Martin N Hebart, Brett B Bankson, Assaf Harel, Chris I Baker, Radoslaw M Cichy (2018) The representational dynamics of task and object processing in humans eLife 7:e32816 https://doi.org/10.7554/eLife.32816

Unfortunately, there doesn’t seem to be an easy way to do this right now. The permutation cluster test code is designed for maximum speed, not easy configuration. I can see if I can implement this in the MNE-RSA package, but it may be a while before I get to it.

Step 5: Testing Relatedness of Two Dissimilarity Matrices by Randomization

In order to decide whether two dissimilarity matrices are related, we can perform statistical inference on the RDM correlation. The classical method for testing correlations assumes independent measurements for the two variables. For dissimilarity matrices such independence cannot be assumed, because each similarity is dependent on two response patterns, each of which also codetermines the similarities of all its other pairings in the RDM.

We therefore suggest testing the relatedness of dissimilarity matrices by randomizing the condition labels. We choose a random permutation of the conditions, reorder rows and columns of one of the two dissimilarity matrices to be compared according to this permutation, and compute the correlation. Repeating this step many times (e.g., 10,000 times), we obtain a distribution of correlations simulating the null hypothesis that the two dissimilarity matrices are unrelated.
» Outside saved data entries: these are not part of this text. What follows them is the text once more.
{"formula": "Al₂ScTa", "sg": "P4/mmm", "xc": "r²SCAN", "remark": "the magnetic order is undecided", "max. atomic moment [Bohr magnetons]": 0.36, "magnetic polarization J [T]": 0.00, "magnitude of the spin polarisation of the Fermi-level density of states [%]": 0.00, "energy change from FM to the most stable non-FM ordering [meV per magnetic atom]": -1}
{"formula": "CaPt", "sg": "P2₁3", "xc": "r²SCAN", "computed band gap Eg [eV]": 0.05}
{"formula": "AgCs₂I₃", "sg": "Pnma", "xc": "r2SCAN+rVV10", "volumetric mass density [g/cm^3]": 4.60, "decomposition energy (negative if stable) [meV/atom]": -2, "cohesive energy per atom [eV per atom]": 2.79}
{"formula": "CuSr₂Zn", "sg": "P6₃/mmc", "xc": "r2SCAN+rVV10", "volumetric mass density [g/cm^3]": 3.92, "decomposition energy (negative if stable) [meV/atom]": -9, "cohesive energy per atom [eV per atom]": 2.55, "DOS at EF [per eV per atom]": 0.65}
{"formula": "Hf₂₂MgN₁₆O₂₄U", "sg": "Pm", "case": "(021) surface", "xc": "r²SCAN", "surface formation energy [J/m2]": 1.20}
{"formula": "HfIn₄Lu₁₅N₂₀", "sg": "R3m", "case": "compare: mixture", "xc": "RPBE", "GGA-RPBE atomic volume [A^3/atom]": 13.62, "formation energy computed using the RPBE functional [eV per atom]": -1.164}
{"formula": "B₈O₂₄V₇", "sg": "P1", "xc": "r2SCAN+U", "volumetric mass density [g/cm^3]": 3.84, "decomposition energy (negative if stable) [meV/atom]": 60}
{"formula": "BFN₂Sr₂", "sg": "Pnma", "xc": "r²SCAN", "heat of formation [eV per atom]": -2.00}
{"formula": "perovskite CaHfS₃", "case": "(101) surface, slab: large", "xc": "the study of adsorption in HSE06 (starting from r2SCAN+rVV10's structures)", "ΔE_ads(CO) at the HSE06 level [eV]": -0.43}
{"formula": "cubic SrTiO3", "sg": "Pm-3m", "xc": "r²SCAN", "net spin moment [Bohr magnetons per atom]": 0.00}
{"formula": "NbPo₂", "sg": "P6₃/mmc", "xc": "r2SCAN+rVV10", "remark": "the magnetic order is undecided", "max. atomic moment [Bohr magnetons]": 0.74, "magnetic polarization J [T]": 0.00, "energy change from FM to the most stable non-FM ordering [meV per magnetic atom]": -2}
{"formula": "O₃Rb₂Ti", "sg": "Cmcm", "xc": "r²SCAN", "heat of formation [eV per atom]": -2.62}
{"formula": "Hf3Pt2C2", "sg": "R-3m", "case": "(0001) surface", "xc": "r²SCAN", "WF [eV]": 4.16}
{"formula": "Cu₆H₂NiOs₇Ru₂Zn₂", "sg": "P3m1", "case": "spin polarization neglected", "xc": "r²SCAN", "V/N [A^3/atom]": 12.1}
{"formula": "Cd₆Hg₃Li₂Se₈SnTe₄", "sg": "P-4", "case": "(111) surface", "xc": "r2SCAN+rVV10", "remark": "may be polar", "surface formation energy [J/m2]": 0.48}
{"formula": "InMg₂Sc₇Se₂Te₁₄Ti", "sg": "R3m", "case": "Cu at an interstitial site", "xc": "r2SCAN+rVV10", "remark": "in a cell of 27 atoms, may include the filling of a band", "Cu binding energy (one added atom) [eV]": -0.16}
{"formula": "As₃GeLiSi₂", "sg": "Pnma", "xc": "HSE06", "computed band gap Eg [eV]": 1.60}
{"formula": "CsMnS₃Tb", "sg": "Cmcm", "xc": "HSE06", "remark": "4f levels left out", "computed smallest valence-to-conduction band separation at the same k-point [eV]": 3.14, "computed band gap with SOC [eV]": 3.09}
{"formula": "F₁₂LiMg₄Rh", "sg": "P2₁2₁2", "xc": "r²SCAN", "compression modulus [GPa]": 92}
{"formula": "Cu₃₁S₁₆", "sg": "P1", "xc": "r²SCAN", "V/N [A^3/atom]": 14.8}
{"formula": "GeMgO₃", "sg": "R3c", "xc": "HSEsol", "V/N [A^3/atom]": 9.2, "measured": "GeMgO3 (C2/c): volume 10.88 Å³/atom (293 K, diffraction)"}
{"formula": "Ti4Ni5Sb5", "sg": "I-4", "case": "(211) surface, no spin", "xc": "r²SCAN", "surface formation energy [J/m2]": 1.57}
{"formula": "SnGe25Si14", "sg": "P-4", "case": "(120) surface", "xc": "r²SCAN", "remark": "may be polar", "surface formation energy [J/m2]": 1.33}
{"formula": "Zr2GeO6", "sg": "I41/a", "xc": "r²SCAN", "V/N [A^3/atom]": 10.8}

If the actual correlation (for consistent labeling between the two dissimilarity matrices) falls within the top α × 100% of the simulated null distribution of correlations, we reject the null hypothesis of unrelated dissimilarity matrices with a false-positives rate of α. The p-value for each brain region’s relatedness to each model is given beneath the model’s bar in Figure 8 . They are conservative estimates based on 10,000 random relabelings, so the smallest possible estimate is 10−4.

This procedure is much easier than a full-blown cluster permutation test. No clustering is involved (hence also no control for multiple tests, so take that into account). You perform the RSA analysis a large number of times with shuffled condition labels. In the mne_rsa package, condition labels can be assigned using the y parameter of the functions, so it should be straightforward to compute RSA with shuffled condition labels.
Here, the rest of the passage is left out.